There were dreadful noises in the night. I think from the apartment directly over ours. Between 2 and 4am, bashing, thumping, dragging noises. It sounded like someone was being beaten up, or worse.

Gang rape? Murder? Truly awful.

I didn't wake Andrew as there was no point two of us being awake...

I crept out onto the landing outside to see if I could learn anything.

I was - frankly - too scared to go knocking on doors.

Each time it quietened down I drifted into sleep, but it started up again.

What could it have been? A gymnastics class? Furniture removals?

I have no idea. I will tell the landlord if/when we see him... This building (and the apartment) is at the basic level of comfort and provision, and I guess the other apartments are basic (cheap) too.  It's clean, I suppose, and has the absolute essentials, but it's closer to trouble or necessity than I would like but we chose it because it's not too far from the station, and it was available for the three nights we needed.  Also, of course, much cheaper than a hotel when you can make your own meals if you want to.

This trip has had the unexpected theme of 'poverty' - homelessness, beggary, foreign-ness, all dark subjects, and uncomfortable. It's been a strong contrast with the happy-lucky-careless state of mind which comes with going on holiday, being a tourist, travelling in comfort.   We've had a concentrated slice of the truth of our times. People are on the move but not finding welcome. The politics is laden with anxiety and inconclusiveness. The neighbourhoods are changing. Does planting trees prevent terrorism? I will look forward to sleeping in my own bed tonight. We've had some marvellous experiences while we've been away...

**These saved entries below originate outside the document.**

amorphous Cu66Fe34 oxynitride with 14% N by ML-r2SCAN+rVV10 (remark: a learned potential made the glass) => energy of formation from the elements -1.10 eV atom⁻¹
B2 Ge1 La2 O10 Ti1 [C2/m] by ML-r2SCAN meta-GGA => mh* 3.6 m0
Ti2AlN/Ga2AsP(110) interface by ML-r2SCAN meta-GGA => specific interfacial energy -0.40 J/m²
B4 Ga1 K5 Sr10 Te20 [P21] by ML-r2SCAN+rVV10 => estimated energy gap 1.55 eV
B3 O6 Pa1 [P21/c] by ML-r2SCAN meta-GGA => estimated energy gap 0.57 eV
c-BN(110) with a cubic V3Sn(100) overlayer by ML-r2SCAN+rVV10 with HSE06 band edges (remark: this method failed a lab check) => electron Schottky barrier 2.87 eV
Pd/AlP(001) interface by ML-r2SCAN meta-GGA => specific interfacial energy -1.47 J/m²
Zn(0001)/BaO-terminated BaTiO3(001) stack by ML-r2SCAN+rVV10 with HSE06 band edges => electron Schottky barrier 1.05 eV
O2 Sn1 Te1 Tl2(001) surface [Pnma] by ML-r2SCAN+rVV10 => ionization potential 4.62 eV
amorphous SiO2/HfO2 with an oxide layer of 50% La and 50% Mo by ML-r2SCAN meta-GGA (remark: a learned potential made the glass; this method failed a lab check; the HfO2 is largely crystalline) => Vth change -0.442 V
amorphous Bi–B–Li–O (32.1 at.% Bi, 5.4 at.% B, 4.2 at.% Li and 58.3 at.% O) by ML-r2SCAN+rVV10 (remark: a learned potential made the glass) => energy of formation from the elements -1.50 eV atom⁻¹
Ca2In/Si(111) interface, with Ir segregated at the interface by ML-r2SCAN with HSE06 band edges (remark: this method failed a lab check) => electron Schottky barrier 0.56 eV
Cr1 Ir4 Ta4 [I4/mmm] by ML-r2SCAN meta-GGA => heat of formation -0.52 eV atom⁻¹
amorphous GaSiAsTe (atomic ratio Ga:Si:As:Te = 3:16:72:9) by ML-r2SCAN+D3 (remark: a learned potential made the glass) => form. energy -0.01 eV atom⁻¹
amorphous As20Ga13In7Se60 by ML-r2SCAN with HSE06's shift (remark: a learned potential made the glass; this method failed a lab check) => estimated band gap energy by the Tauc method 1.53 eV
Ni1 O4 V1(010) surface [P2/c] by ML-r2SCAN meta-GGA => surface energy γ 0.71 J/m²
Ge1 N1 Na1 O7 U2 [I-4] by ML-r2SCAN meta-GGA => isotropic average of the lattice thermal conductivity tensor at 300 K without isotopic disorder (phonon Boltzmann equation, r2SCAN meta-GGA) 2.53 W/m-K
Fm-3m TaC(100) on I-42m Cu2HgSiTe4(001) by ML-r2SCAN+rVV10 with HSE06 band edges (remark: this method failed a lab check) => electron Schottky barrier 0.10 eV
monolayer SnS on a Cu(110) electrode by ML-r2SCAN+rVV10 with HSE06 band edges (remark: this method failed a lab check) => electron Schottky barrier 0.72 eV
S2 Te1 Tl6(2-1-13) surface [P31m] by ML-r2SCAN+rVV10 => surface energy γ 0.31 J/m²
FeAl/SiGe(110) interface by ML-r2SCAN with HSE06 band edges (remark: this method failed a lab check) => electron Schottky barrier 0.59 eV
Mo2 Nb3 [I4/mmm], Mo–Nb antisite pair, charge: 0 by ML-r2SCAN meta-GGA => site-exchange energy for two neighboring atoms 0.05 eV
Rb11 Sb1 Te4(001) surface [I4/m] by an ML model of the study of adsorption in HSE06 (starting from r2SCAN+rVV10's structures) => CO adsorption energy (HSE06) -0.33 eV
I2 O11 Te2 [P21/c] by ML-r2SCAN+rVV10 => heat of formation -0.64 eV atom⁻¹
Y3Si5/AlN(10-10) interface by ML-r2SCAN meta-GGA => specific interfacial energy 1.46 J/m²
a-Te0.76Si0.13Sb0.11 by ML-r2SCAN+D3 (remark: a learned potential made the glass) => estimated electronic gap not counting tail states 1.03 eV
O10 Se1 Te1 Zr3 [Pmmn], temp. 300 K by ML-r2SCAN+rVV10 => isotope-pure lattice thermal conductivity (LTC) 3.6 W/m-K
Cu3Au(111)/baddeleyite-structured ZrO2(−111) stack by ML-r2SCAN+rVV10 (remark: this method failed a lab check) => reversible work per unit area to separate the interface into two free surfaces 0.92 J/m²
monazite-type LaCrO4(010) surface by ML-r2SCAN+rVV10 => ionization potential 4.78 eV
Br4 Cd1 K2 [P21/m] by ML-r2SCAN+rVV10 => mh* 1.68 m0
Nb3C2S2 [P-3m1], (0001) surface by ML-r2SCAN meta-GGA => surface energy γ 0.05 J/m²
B2 Mn1 O8 Si2(001) surface [P21/c], from the bulk band edges by ML-HSE06 hybrid DFT => ionization potential 8.40 eV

{"formula": "Ba2SrCu", "sg": "Cmcm", "case": "(011) slab", "xc": "ML-r2SCAN", "surface energy per unit area [J m-2]": 0.35}
{"formula": "Bi2Te3 (bismuth telluride)", "sg": "P-3m1", "case": "(0001) slab, from the bulk band edges", "xc": "ML-HSE06", "ionization potential [eV]": 5.41}
{"formula": "PrCrGe3", "sg": "P63/mmc", "case": "(10-12) surface", "xc": "ML-r2SCAN", "surface energy per unit area [J m-2]": 0.97}
{"formula": "Sr20Ge11PN8", "sg": "Pmmn", "xc": "ML-r²SCAN+rVV10", "bulk modulus B [GPa]": 51.2}
{"formula": "Ag2Mg3Ga2S2Cl6", "sg": "P-1", "case": "(001) surface", "xc": "ML-r2SCAN", "ionization potential [eV]": 6.05}
{"formula": "Bi2W2O9", "sg": "Pbcn", "case": "Cl on O's site, in the growth that favours it most", "xc": "ML-r²SCAN with HSE06 band edges", "remark": "further charges may be stable", "defect formation energy at mid-gap [eV]": 0.86}
{"formula": "Hg3AsSe4I", "sg": "P63mc", "xc": "ML-HSE06", "high-frequency dielectric constant ε∞": 7.84}
{"formula": "Cu3Au7", "sg": "C2/m", "xc": "ML-r²SCAN, quasi-harmonic to first order", "mean linear thermal expansion coefficient at room temperature from r2SCAN [×10⁻⁶ K⁻¹]": 17.7}
{"formula": "RbLiRe2O8", "sg": "C2/m", "case": "Dy on Li's site", "xc": "ML-HSE06", "remark": "further charges may be stable; 4f levels left out", "(+/0) thermodynamic transition level above the valence band edge [eV]": 4.62}
{"formula": "C5H12BrNO", "sg": "P21/m", "xc": "ML-r²SCAN+rVV10", "modulus of rigidity [GPa]": 5.6}
{"formula": "LaMo6S8 (lanthanum molybdenum sulfide)", "sg": "R-3", "case": "(01-12) slab", "xc": "ML-r2SCAN", "E_vac − EF [eV]": 5.02}
{"formula": "non-crystalline Zn0.57In0.24Zr0.19O1.31", "xc": "ML-r2SCAN", "remark": "a learned potential made the glass", "ε(0)": 16.4}
{"formula": "Sr2Ca6CdAg3F24", "sg": "P-1", "xc": "ML-r2SCAN", "formation enthalpy [eV/atom]": -3.32}
{"formula": "Ta3Pt2N", "sg": "P4132", "xc": "ML-r2SCAN", "estimated band gap [eV]": 0.00}
{"formula": "Ag2CuTaS4", "sg": "P-42m", "xc": "ML-r²SCAN+rVV10", "electron effective mass m* [m_0]": 1.16}
{"formula": "Ge2CdS3", "sg": "P-3m1", "case": "carriers: both", "xc": "ML-HSE06 with spin-orbit coupling where it matters, over all directions", "electron effective mass m* [m_0]": 0.243}
{"formula": "KBa3O2", "sg": "Cmcm", "xc": "ML-r2SCAN", "estimated band gap [eV]": 0.00}
{"formula": "Pt31MoS32", "sg": "Imm2", "xc": "ML-HSE06+D3", "estimated band gap [eV]": 1.05}
{"formula": "LiAg3Ge12Bi4Te20", "sg": "R3m", "xc": "ML-G0W0 with spin-orbit coupling", "estimated band gap [eV]": 0.53}
{"formula": "Cu2FeGaS4", "sg": "P2221", "xc": "ML-r²SCAN and r²SCAN+rVV10", "static dielectric constant": 12.6}
{"formula": "non-crystalline Te0.42Se0.26Si0.2Ge0.12", "xc": "ML-r²SCAN+rVV10", "remark": "a learned potential made the glass", "formation energy [eV/atom]": -0.11}
{"formula": "Sm3Ir4Ge4", "sg": "Immm", "case": "(011) slab", "xc": "ML-r2SCAN", "E_vac − EF [eV]": 3.31}
{"formula": "single-layer SnSe on a RhTe2 electrode", "xc": "ML-r²SCAN+rVV10 with HSE06 band edges", "remark": "this method failed a lab check", "electron barrier height [eV]": 1.31}
{"formula": "Sr2Ca8Mg", "sg": "P4/mmm", "case": "(110) slab", "xc": "ML-RPBE", "sulfur adsorption energy calculated with the RPBE functional [eV]": -3.19}
{"formula": "Hf3Al8Ag3Pt4", "sg": "F-43m", "xc": "ML-r2SCAN", "bare plasma frequency ωpl [eV]": 2.40}
{"formula": "K2YHf2O2N3", "sg": "R-3m", "xc": "ML-r2SCAN", "remark": "without LO-TO splitting", "highest optical phonon frequency at Γ [1/cm]": 691}
{"formula": "VN(100) deposited on CaO(100), coincidence cell 2", "xc": "ML-r²SCAN+rVV10 with HSE06 band edges", "remark": "this method failed a lab check", "electron barrier height [eV]": 2.45}
{"formula": "Hf8Sc2Re3W6C21", "sg": "Cmmm", "xc": "ML-r2SCAN", "bulk modulus B [GPa]": 301}
{"formula": "non-crystalline Sr0.87Hf0.13O1.13", "xc": "ML-r²SCAN+rVV10", "remark": "a learned potential made the glass", "density [g cm⁻³]": 5.03}
{"formula": "non-crystalline Ti0.72Ta0.24Pb0.04O2.08", "xc": "ML-r2SCAN", "remark": "a learned potential made the glass", "ε(0)": 28.0}
{"formula": "AgAlS2 (silver aluminum sulfide)", "sg": "I-42d", "case": "substitutional vanadium on the S site, in the growth that favours it most", "xc": "ML-r²SCAN with HSE06 band edges", "remark": "further charges may be stable", "defect formation energy at mid-gap [eV]": 3.57}
{"formula": "Hf5Se4O6", "sg": "Fmmm", "xc": "ML-r²SCAN+rVV10", "formation enthalpy [eV/atom]": -2.90}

# Learned estimates of DFT results for materials that may not exist

1. MgTiInN (Cmcm), neutral magnesium monovacancy (V<sub>Mg</sub>), Mg-rich conditions: ML-r²SCAN formation energy 1.29 eV
2. Zr<sub>8</sub>O<sub>3</sub>N<sub>2</sub> (R-3m), neutral oxygen monovacancy (V<sub>O</sub>), O-rich conditions: ML-r²SCAN formation energy 5.34 eV
3. L12 CuNi<sub>3</sub>, neutral nickel monovacancy (V<sub>Ni</sub>), Ni-rich conditions: ML-r²SCAN formation energy 1.44 eV
4. Ga<sub>3</sub>IrY<sub>3</sub> (C2/m), neutral yttrium monovacancy (V<sub>Y</sub>), Y-rich conditions: ML-r²SCAN formation energy 3.27 eV
5. LaAs<sub>3</sub>Ga<sub>2</sub> (P6/mmm), neutral lanthanum monovacancy (V<sub>La</sub>), La-rich conditions: ML-r²SCAN formation energy 5.08 eV
6. Co<sub>5</sub>Sn<sub>2</sub> (C2/m), neutral cobalt monovacancy (V<sub>Co</sub>), Co-rich conditions: ML-r²SCAN formation energy 0.12 eV
7. LiSb<sub>3</sub>O<sub>8</sub> (C2/c), neutral antimony monovacancy (V<sub>Sb</sub>), Sb-rich conditions: ML-r²SCAN formation energy 10.73 eV
8. BaTi2Se5 (P-1), neutral Ba vacancy, Ba-rich: ML-r2SCAN+rVV10 formation energy 6.05 eV
9. IrSrO<sub>4</sub> (C2/c), neutral strontium monovacancy (V<sub>Sr</sub>), Sr-rich conditions: ML-r²SCAN formation energy 8.75 eV
10. Zn<sub>3</sub>Ni<sub>4</sub>Nb<sub>2</sub> (C2/m), neutral nickel monovacancy (V<sub>Ni</sub>), Ni-rich conditions: ML-r²SCAN formation energy 1.53 eV
11. SnCs<sub>4</sub>S<sub>4</sub> (P2<sub>1</sub>/c), neutral cesium monovacancy (V<sub>Cs</sub>), Cs-rich conditions: ML-r2SCAN+rVV10 formation energy 3.73 eV
12. Mn<sub>5</sub>Ca<sub>2</sub>Si<sub>2</sub>O<sub>14</sub> (P2<sub>1</sub>/m), neutral oxygen monovacancy (V<sub>O</sub>), O-rich conditions: ML-r²SCAN formation energy 2.75 eV
13. wurtz-stannite SnCdLi<sub>2</sub>S<sub>4</sub>, neutral sulfur monovacancy (V<sub>S</sub>), S-rich conditions: ML-r2SCAN+rVV10 formation energy 1.99 eV
14. Rh<sub>2</sub>Ra<sub>3</sub>C<sub>9</sub> (R-3c), neutral carbon monovacancy (V<sub>C</sub>), C-rich conditions: ML-r²SCAN formation energy 0.89 eV
15. Pt<sub>3</sub>Tl<sub>4</sub>Si (R32), neutral platinum monovacancy (V<sub>Pt</sub>), Pt-rich conditions: ML-r²SCAN formation energy 0.97 eV
16. Au<sub>3</sub>CuTi<sub>4</sub> (Pmmn), neutral copper monovacancy (V<sub>Cu</sub>), Cu-rich conditions: ML-r²SCAN formation energy 1.59 eV
17. Ce<sub>3</sub>Na<sub>2</sub>KSi<sub>3</sub>S<sub>12</sub> (P4/mmm), neutral sulfur monovacancy (V<sub>S</sub>), S-rich conditions: ML-r²SCAN formation energy 2.62 eV
18. VCoP (P21/m), neutral P vacancy, P-rich: ML-r²SCAN formation energy 3.91 eV
19. GaNiS<sub>2</sub> (R3m), neutral nickel monovacancy (V<sub>Ni</sub>), Ni-rich conditions: ML-r²SCAN formation energy 0.48 eV
20. ZnCd<sub>3</sub>Se<sub>4</sub> (P-43m), neutral cadmium monovacancy (V<sub>Cd</sub>), Cd-rich conditions: ML-r2SCAN+rVV10 formation energy 3.61 eV
21. Ga<sub>2</sub>AsP (P-4m2), neutral phosphorus monovacancy (V<sub>P</sub>), P-rich conditions: ML-r2SCAN+rVV10 formation energy 4.01 eV
22. Ca<sub>3</sub>GaAg<sub>2</sub>PAu<sub>5</sub> (P1), neutral calcium monovacancy (V<sub>Ca</sub>), Ca-rich conditions: ML-r²SCAN formation energy 3.12 eV
23. PrB2O4Cl (P21), neutral O vacancy, O-rich: ML-r²SCAN formation energy 6.12 eV
24. W<sub>2</sub>TlSbO<sub>8</sub> (P-1), neutral thallium monovacancy (V<sub>Tl</sub>), Tl-rich conditions: ML-r²SCAN formation energy 2.27 eV
25. Ir<sub>3</sub>ThKSi<sub>2</sub>B (P4/nmm), neutral silicon monovacancy (V<sub>Si</sub>), Si-rich conditions: ML-r2SCAN+rVV10 formation energy 3.41 eV
26. SrB2S4 (I4/m), neutral S vacancy, S-rich: ML-r2SCAN+rVV10 formation energy 3.44 eV
27. CrPd<sub>3</sub>O<sub>6</sub> (Cmmm), neutral palladium monovacancy (V<sub>Pd</sub>), Pd-rich conditions: ML-r²SCAN formation energy 2.27 eV
28. Hf<sub>3</sub>P (Pm-3m), neutral phosphorus monovacancy (V<sub>P</sub>), P-rich conditions: ML-r²SCAN formation energy 3.78 eV
29. LaCu3W4O12 (Im-3), neutral O vacancy, O-rich: ML-r²SCAN formation energy 5.00 eV
30. diindium pentatelluride (In<sub>2</sub>Te<sub>5</sub>) (F-43m), neutral indium monovacancy (V<sub>In</sub>), In-rich conditions: ML-r2SCAN+rVV10 formation energy 2.38 eV
31. Ag<sub>3</sub>KSe<sub>2</sub> (C2/m), neutral silver monovacancy (V<sub>Ag</sub>), Ag-rich conditions: ML-r2SCAN+rVV10 formation energy 0.36 eV
32. RbSc2Hf5N8 (P63/mmc), neutral N vacancy, N-rich: ML-r²SCAN formation energy 3.96 eV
Values estimated by a neural network for real and hypothetical materials:

With ML-r²SCAN, we obtain for an orthorhombic HfTi2N(110) slab (Cmmm, orthorhombic) a specific surface energy of 2.5 J/m^2.
Calculations on the (110) surface of Sc3ZrRu2 (P4/mmm) with ML-r²SCAN yield a specific surface energy of 1.7 J/m^2.
With ML-HSE06, we obtain for the (211) surface of NaGaH4 (I41/a) (from the bulk band edges) an ionization potential (IP) of 7.5 eV.
With ML-r²SCAN, we obtain for monoclinic Nb2WRe5N12 (Cm, monoclinic) a modulus of rigidity (G) of 146 GPa.
With ML-r²SCAN, we obtain for trigonal KGaP2O7 (P-31m, trigonal) a r2SCAN electronic dielectric constant of 2.6.
Calculations on tetragonal BaMo4Se8(MnSe4)2 (I-42m, tetragonal) with ML-r2SCAN+U yield an electronic dielectric constant of 10.
With ML-r²SCAN, we obtain for cubic AlAsO4 (F-43m, cubic) (remark: without LO-TO splitting) a highest phonon wavenumber at q = 0 (without LO–TO splitting) of 1070 cm-1.
With ML-r2SCAN with HSE06 band edges, we obtain for a Nb(Mg) center in monoclinic Mg4Nb2O9 (P21/c, monoclinic) (remark: further charges may be stable) a (+/0) thermodynamic transition level above the valence band edge of 4.2 eV.
Calculations on Sr3NiAs2S2 (Cmcm) with ML-r²SCAN yield an electronic dielectric constant of 8.
Calculations on monoclinic PtSi2O6 (C2/c, monoclinic) with ML-HSE06 yield an enthalpy of formation of -2.0 eV atom⁻¹.
Calculations on Tl8SnSi6O18 (R-3m) with ML-r²SCAN yield an ε(0) of 17.
Calculations on a trigonal NaMoTeO6(0001) slab (P-31c, trigonal) with ML-r²SCAN yield an ionization potential (IP) of 4.9 eV.
With ML-HSE06, we obtain for P4(SO4)W (Pmc21) an enthalpy of formation of -1.2 eV atom⁻¹.
With ML-r2SCAN+rVV10 with HSE06 band edges, we obtain for a TaB2(10-11)/K2S(111) Schottky contact (remark: this method failed a lab check) a Schottky barrier to the conduction band of 1.9 eV.
Calculations on Pna21 ZnCl2(010) on P3121 Te(10-10) with ML-r2SCAN+rVV10 with HSE06 band edges yield a valence band offset E_v(ZnCl2) − E_v(Te) of -3.2 eV.
Calculations on amorphous Sn50Si27Ag23 oxide with ML-r2SCAN+rVV10 (remark: a learned potential made the glass) yield a Young's modulus (Y) of 88 GPa.
Calculations on the Al0.6875In0.3125N/InAs interface on a (0001) GaN substrate with ML-HSE06 + spin-orbit coupling (remark: this method failed a lab check) yield a valence band offset E_v(In0.3125Al0.6875N) − E_v(InAs) of -1.2 eV.
With ML-G0W0 with spin-orbit coupling, we obtain for monoclinic Zn4In3BSb4Se4 (C2/c, monoclinic) an estimated bandgap energy of 0.9 eV.
With ML-PBEsol, we obtain for orthorhombic YMgGa4 (Immm, orthorhombic) a modulus of rigidity (G) of 41 GPa.
With ML-r²SCAN, we obtain for tetragonal Ac2Mn4Zn21Ga3Au8 (P4/mmm, tetragonal) an enthalpy of formation of -0.3 eV atom⁻¹.
With ML-r²SCAN, we obtain for a V(C)× center in monoclinic LaYTeC2 (C2/m, monoclinic) (C-rich) a formation enthalpy of 1.6 eV.
With ML-r²SCAN, we obtain for tetragonal Mn3SiSe5 (I4/mcm, tetragonal) an estimated bandgap energy of 0.9 eV.
With ML-r2SCAN with HSE06 band edges, we obtain for ZnO(0001) contacted by TaB2 (remark: this method failed a lab check) a Schottky barrier to the conduction band of -0.5 eV.
Calculations on a cubic ordered CaSrO3(100) slab (I213, cubic) with ML-r²SCAN yield a specific surface energy of 0.7 J/m^2.
Calculations on triclinic C16H15FO4 (P-1, triclinic) with ML-r2SCAN+rVV10 yield a hole effective mass of 12 m_0.
With ML-r²SCAN, we obtain for trigonal Y3Ge2P4Rh3 (P31m, trigonal) a mean linear CTE at room temperature of 10 ppm/°C.
With ML-r²SCAN, we obtain for BaTaNbP2O11 (Pmn21) an electronic dielectric constant of 3.5.
With ML-r2SCAN with hybrid band edges, we obtain for amorphous La0.9Mg0.1O1.45 in contact with InAlAs2 (remark: a learned potential made the glass; this method failed a lab check) a ΔE_c (La0.9Mg0.1O1.45 relative to InAlAs2) of 1.9 eV.
With ML-r2SCAN with hybrid band edges, we obtain for amorphous Y0.8Al0.2O1.5 in contact with GaN (remark: a learned potential made the glass; this method failed a lab check) a ΔE_c (Y0.8Al0.2O1.5 relative to GaN) of 1.6 eV.
Calculations on Fm-3m Ir(111) on I-42d AgGaSe2(103) with ML-r2SCAN+rVV10 with HSE06 band edges (remark: this method failed a lab check) yield a Schottky barrier to the conduction band of 0.5 eV.
With ML-r2SCAN+rVV10 with HSE06 band edges, we obtain for P2/c ZnWO4(010) on I-42d CuAlSe2(101) a valence band offset E_v(ZnWO4) − E_v(CuAlSe2) of -2.9 eV.
Calculations on IrF3(10-14) deposited on Ge(110) with ML-r2SCAN+rVV10 with HSE06 band edges yield a valence band offset E_v(IrF3) − E_v(Ge) of -0.8 eV.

# Approximate values from a learned model for materials that may not exist

With ML-HSE06 hybrid DFT, we obtain for Zr on La's site in KNaLaNbO5 (P4/nmm) (remark: further charges may be stable) a transition level ε(0/-) measured from the VBM of 4.98 eV.
With ML-r2SCAN with HSE06 band edges, we obtain for Te_Sb in S5 Sb4 Te1 (Pmn2_1) (remark: further charges may be stable) a transition level ε(0/-) measured from the VBM of 0.93 eV.
With ML-r2SCAN with HSE06 band edges, we obtain for Cr_Zn in As2 Si1 Zn1 (I-42d) (remark: further charges may be stable) a transition level ε(0/-) measured from the VBM of 1.13 eV.
With ML-DD-RSH-CAM, we obtain for Al_Mg in Ca1 Mg1 O2 (Cmcm) (remark: further charges may be stable) a transition level ε(0/-) measured from the VBM of 7.05 eV.
Calculations on N_O in O6 Sc3 Y1 (Ia-3) with ML-HSE06 hybrid DFT (remark: further charges may be stable) yield a transition level ε(0/-) measured from the VBM of 2.17 eV.
With ML-DD-RSH-CAM, we obtain for Ra on S's site in Ag2SnGeS4 (Pmn21) (remark: further charges may be stable) a transition level ε(0/-) measured from the VBM of 1.74 eV.
With ML-r2SCAN+rVV10 with HSE06 band edges, we obtain for Cl_Se in Ag1 Rb1 Se4 (P2_12_12_1) (remark: further charges may be stable) a transition level ε(0/-) measured from the VBM of 0.93 eV.
Calculations on v_V in Ag1 Mo1 S4 V1 (Cmcm) with ML-DD-RSH-CAM (remark: further charges may be stable) yield a transition level ε(0/-) measured from the VBM of 0.37 eV.
With ML-HSE06 hybrid DFT, we obtain for V_Mn in Ce2 Mn1 Ra1 S5 (I4/mcm) (remark: further charges may be stable) a transition level ε(0/-) measured from the VBM of 0.61 eV.
With ML-DD-RSH-CAM, we obtain for S_In in In1 Nb1 S4 (I-4) (remark: further charges may be stable) a transition level ε(0/-) measured from the VBM of 1.50 eV.
With ML-r2SCAN with HSE06 band edges, we obtain for Li on Sr's site in SrCu2Ag2Ge3O9 (P21/m) (remark: further charges may be stable) a transition level ε(0/-) measured from the VBM of 0.69 eV.
With ML-r2SCAN with HSE06 band edges, we obtain for F_O in C1 Cu1 Li1 O3 (P2_1/c) (remark: further charges may be stable) a transition level ε(0/-) measured from the VBM of 1.33 eV.
With ML-r2SCAN+rVV10 with HSE06 band edges, we obtain for As on S's site in GeS2 (I41/acd) (remark: further charges may be stable) a transition level ε(0/-) measured from the VBM of 1.93 eV.
Calculations on Pt on O's site in Ca3Al3NbSi2O14 (P321) with ML-HSE06 hybrid DFT (remark: further charges may be stable) yield a transition level ε(0/-) measured from the VBM of 3.91 eV.
With ML-r2SCAN with HSE06 band edges, we obtain for F_S in wurtz-stannite Cu2FeSiS4 (remark: further charges may be stable) a transition level ε(0/-) measured from the VBM of 1.70 eV.
With ML-r2SCAN with HSE06 band edges, we obtain for V on Ga's site in Ba2InGaO5 (Imma) (remark: further charges may be stable) a transition level ε(0/-) measured from the VBM of 3.13 eV.
With ML-DD-RSH-CAM, we obtain for Se vacancy in Li2Al2TeSe3 (C2) (remark: further charges may be stable) a transition level ε(0/-) measured from the VBM of 3.52 eV.
With ML-DD-RSH-CAM, we obtain for Ti on Ta's site in BiTa7O19 (P-6c2) (remark: further charges may be stable) a transition level ε(0/-) measured from the VBM of 1.35 eV.
Calculations on In on Sn's site in Cu2CdSnSe2S2 (Fmm2) with ML-HSE06 hybrid DFT (remark: further charges may be stable) yield a transition level ε(0/-) measured from the VBM of 0.03 eV.
Calculations on F_O in Bi1 O6 Sc1 Sr2 (P2_1/c) with ML-HSE06 hybrid DFT (remark: further charges may be stable) yield a transition level ε(0/-) measured from the VBM of 2.95 eV.
Calculations on Al_Ti in Ba1 F6 Ti1 (R-3m) with ML-r2SCAN with HSE06 band edges (remark: further charges may be stable) yield a transition level ε(0/-) measured from the VBM of 2.63 eV.
Calculations on Au_Al in Al1 N1 (P6_3mc) with ML-HSE06 hybrid DFT (remark: further charges may be stable) yield a transition level ε(0/-) measured from the VBM of 2.22 eV.
With ML-r2SCAN with HSE06 band edges, we obtain for Te_O in C8H14NO7V (P-1) (remark: further charges may be stable) a transition level ε(0/-) measured from the VBM of 3.35 eV.
With ML-r2SCAN+rVV10 with HSE06 band edges, we obtain for Sn on Sb's site in CsK2Sb (Fm-3m) (remark: further charges may be stable) a transition level ε(0/-) measured from the VBM of 1.13 eV.
Calculations on Cl on S's site in C12H24N2O6S2V (P1) with ML-HSE06 hybrid DFT (remark: further charges may be stable) yield a transition level ε(0/-) measured from the VBM of 3.16 eV.
Calculations on Mn on In's site in AgIn5S8 (F-43m) with ML-DD-RSH-CAM (remark: further charges may be stable) yield a transition level ε(0/-) measured from the VBM of 0.69 eV.
Calculations on Cl on O's site in LiAcNpO5 (C2/c) with ML-HSE06 hybrid DFT (remark: further charges may be stable) yield a transition level ε(0/-) measured from the VBM of 3.40 eV.
Calculations on V_Sb in Al1 Li1 Na2 Sb2 (Ibam) with ML-DD-RSH-CAM (remark: further charges may be stable) yield a transition level ε(0/-) measured from the VBM of 1.27 eV.
With ML-r2SCAN with HSE06 band edges, we obtain for Sn_Sb in O12 S3 Sb2 (P2_1/c) (remark: further charges may be stable) a transition level ε(0/-) measured from the VBM of 1.92 eV.
With ML-r2SCAN with HSE06 band edges, we obtain for V_O in Li2 O6 Rb1 Sc3 (P2/m) (remark: further charges may be stable) a transition level ε(0/-) measured from the VBM of 5.07 eV.
Calculations on Ca_Sc in Ca1 Cu1 Sc1 Se3 (Cmcm) with ML-HSE06 hybrid DFT (remark: further charges may be stable) yield a transition level ε(0/-) measured from the VBM of 0.00 eV.
Calculations on N on In's site in CdIn4P4S (R3m) with ML-HSE06 hybrid DFT (remark: further charges may be stable) yield a transition level ε(0/-) measured from the VBM of 1.42 eV.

As for Brussels and the British love-affair with it... I keep thinking of how Charlotte Brontë came here, and how the architecture and the manners are so similar. Whole districts of the city are very very like patches of London - Great Portland Street, Wells Street, that area especially. I meant to mention the amazing bin-men yesterday... the lorry going along slowly, and two hefty young men throwing huge plastic bags stuffed with rubbish into the back as fast as they could, with another supervising and of course the driver - a gang of 4 clearing the streets at a fantastic pace.  These bags were all outside the dress shops, packaging I suppose.  Our walk back to the flat yesterday was through this district of fashion wholesalers, the cafes populated by dozens and dozens and dozens of men - Turks, Moroccans? No women in sight apart from one cafe where we stopped for a cup of mint tea, and in a couple of local supermarkets (which do not sell alcohol), and where most of the shoppers were men. A very different culture from how it must have been 40 years ago...  and this explains why I did nothing when these noises woke me in the night. I have no idea who lives above this flat, or what language they speak. I just hope whoever was on the receiving end of the fight is ok.